■ **Task brief**: Among these records, which lines include "level"? Copy them out.

■ **Data**:
╭──
First-principles data

compound; space group; system; measured; method; remark; result
Os2Ga5Si; #69; -; -; r2SCAN; -; formation energy -0.03 eV per atom
ordered ZnGa0.5Al0.5AsS; #6; -; -; r2SCAN; -; bulk modulus 74 GPa
TlAgCd2Se4; #82; (110) face; -; r2SCAN; -; surface energy 0.37 J/m²
Rb7Ce3EuGdS12; P2; -; -; r2SCAN+rVV10; -; "density 4.06 g/cm³; energy above competing phases 1 meV/atom; cohesive energy 4.54 eV/atom; states at Fermi level 0.47 per eV per atom"
TlGeCl3; #33; -; -; HSE06; -; calculated least direct gap 3.52 eV
MnTi2O5; #63; -; -; r2SCAN; -; "largest atomic moment 3.96 μB; magnetisation 0.00 T; lead of parallel spins over the best other order -22 meV per magnetic atom"
YAl(BO3)2; #72; -; -; HSE06; -; calculated band gap 6.34 eV
Bi2Se2S; #62; -; -; r2SCAN+D4; -; volume 27.8 Å³ per atom
HgIn2SnS6; I41/amd; -; -; r2SCAN; -; "density 5.11 g/cm³; energy above competing phases 21 meV/atom; cohesive energy 3.20 eV/atom"
Pd3Pt3GeSb2; #189; -; -; LDA; -; bulk modulus 179 GPa
Ca2Ru2Al2B; #12; -; -; r2SCAN; -; formation energy -0.39 eV per atom
NaSc5Ir4Ag2; #129; -; -; r2SCAN; -; formation energy -0.80 eV per atom
Rh4Ga2Al3; #139; -; -; r2SCAN; -; net magnetic moment 0.00 μB per atom
rhombohedral GeSe; R3m; -; GeSe (Pnma): bulk modulus = 37.9 GPa; r2SCAN+rVV10; -; bulk modulus 39 GPa
Fe2CoB; #62; -; -; r2SCAN; -; "largest atomic moment 2.45 μB; magnetisation 1.87 T; size of the spin polarisation at Fermi level 47 %; lead of parallel spins over the best other order 146 meV per magnetic atom"
Ba2CaB2N4; #65; (001) face; -; r2SCAN+rVV10; -; ionization potential 3.63 eV
Ag2CdGeS4; #7; (010) face; -; r2SCAN+rVV10; -; surface energy 0.39 J/m²
AgCuSiSe3; #9; (010) face, slab: large; -; the study of adsorption in HSE06 (starting from r2SCAN's structures); -; adsorption energy of CO by HSE06 -0.37 eV
ZrTaSi2PS; #129; -; -; r2SCAN; -; "shear modulus 103 GPa; Young's modulus 250 GPa"
Mg2Ni2Ta2O9; #165; (10-12) face; -; r2SCAN; -; surface energy 1.22 J/m²
Tl2ZnO2; Ibam; (121) surface; -; r2SCAN; perhaps lowered by a distortion; surface energy 0.11 J/m²
jadeite (NaAlSi2O6); #15; -; -; r2SCAN; -; net magnetic moment 0.00 μB per atom
Gd3In5; #63; -; -; r2SCAN; -; formation energy -0.59 eV per atom
Ba4PbMo5O10F20; #1; -; -; r2SCAN; -; calculated band gap 3.61 eV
╰──
■ **Written response**:
Rb7Ce3EuGdS12; P2; -; -; r2SCAN+rVV10; -; "density 4.06 g/cm³; energy above competing phases 1 meV/atom; cohesive energy 4.54 eV/atom; states at Fermi level 0.47 per eV per atom"
Fe2CoB; #62; -; -; r2SCAN; -; "largest atomic moment 2.45 μB; magnetisation 1.87 T; size of the spin polarisation at Fermi level 47 %; lead of parallel spins over the best other order 146 meV per magnetic atom"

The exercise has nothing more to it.